A number of attempted fake claims have already been successfully thwarted by dash-cam recordings, including the remarkable incident below. The video shows a young man run his moped backwards into a stationary car. He then throws himself onto the bonnet and tumbles to the ground. An apparent accomplice is nearby to film him on the ground, as if in the aftermath of the “crash”. When the shocked car driver tells them both her dash-cam has recorded the whole event, both young people run away.

Should dash-cams be compulsory?

Research carried out by the RAC shows that 71% of UK drivers believe in-car cameras would help cut bogus car insurance claims. 26% go further, saying they should be compulsory.

Pete Williams, RAC’s Head on External Affairs, said, “As long as they are used correctly, dashboard cameras are a valuable record of the circumstances that occurred around an accident and as such can help to reduce the cost of personal injury claims which, in turn, should ultimately reduce the cost of insurance. Making in-car cameras compulsory would come at a cost initially, but they could pay for themselves in the long run if they cut the nation’s premiums.”

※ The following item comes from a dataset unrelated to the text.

When Sc4PtPd2Zn (C2/m) is calculated with HISS, the calculated energy band gap is 0.0 eV.
We ran HSE06 on the (10-10) face of TaMo5 (P-3m1) (7.7 Å thick film) and found that its average DOS within approximately ±0.2 eV of the Fermi level is 0.621 states/eV per atom.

With r²SCAN, we obtain for a neutral Li interstitial defect in ZrHf2GeO8 in P2/m (24-atom cell) a maximum host-atom displacement of 0.348 Å.
Calculations on the (11-20) surface of GaAlP2 in P3m1 (7.6 Å film) with HSE06@PBE yield an ionization potential (IP) of 6.15 eV.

It’s completely voluntary for drivers to fit dash-cams at the moment, but an estimated 4% of motorists already have one. When asked, 39% of drivers said they were considering fitting one.

Concerns over privacy issues

If every car journey recorded continuous loops of video footage, the amount of public data collected would be huge. This has consequently raised concerns over privacy issues. As an example, Austria bans dash-cams; furthermore, it’s illegal to leave any surveillance equipment switched on and unattended in Sweden.

Any serious move by insurance companies to make video recorders in vehicles a compulsory requirement would face tough arguments from privacy campaigners. These are unlikely to be resolved quickly.

Who would benefit most from installing a dash-cam?

Any driver can fall victim to a fraudulent insurance scam. Even genuine accidents would benefit from an accurate record of what happened. However, drivers with higher mileage might find it especially useful to fit a dash-cam to their vehicle. Couriers, taxi drivers and hauliers, spending many hours on the road each day, may all benefit from using this type of device.

Young drivers could also benefit from the extra evidence provided by a video recorder. Together with the data fed back to insurers via black box devices, a dash-cam could help give insurance companies a better all-round picture of a driver’s behaviour.

Cutting insurance premiums

Video evidence can speed up the whole insurance claims process by quickly establishing who was at fault in an accident. This alone would save insurance companies time and money in investigations, negotiating settlements and court costs.

Cutting down on fraudulent claims ultimately reduces costs for the insurance industry as a whole. Thus, policyholders could have savings passed on as reduced premiums.

Insure Your Motor feels that the growth in popularity of in-car video recorders will have a positive effect on car insurance claims. Motorists already using dash-cams are showing a responsible attitude to driving. This benefits everyone in the long-term, as the industry drives out fraud and drives down premiums.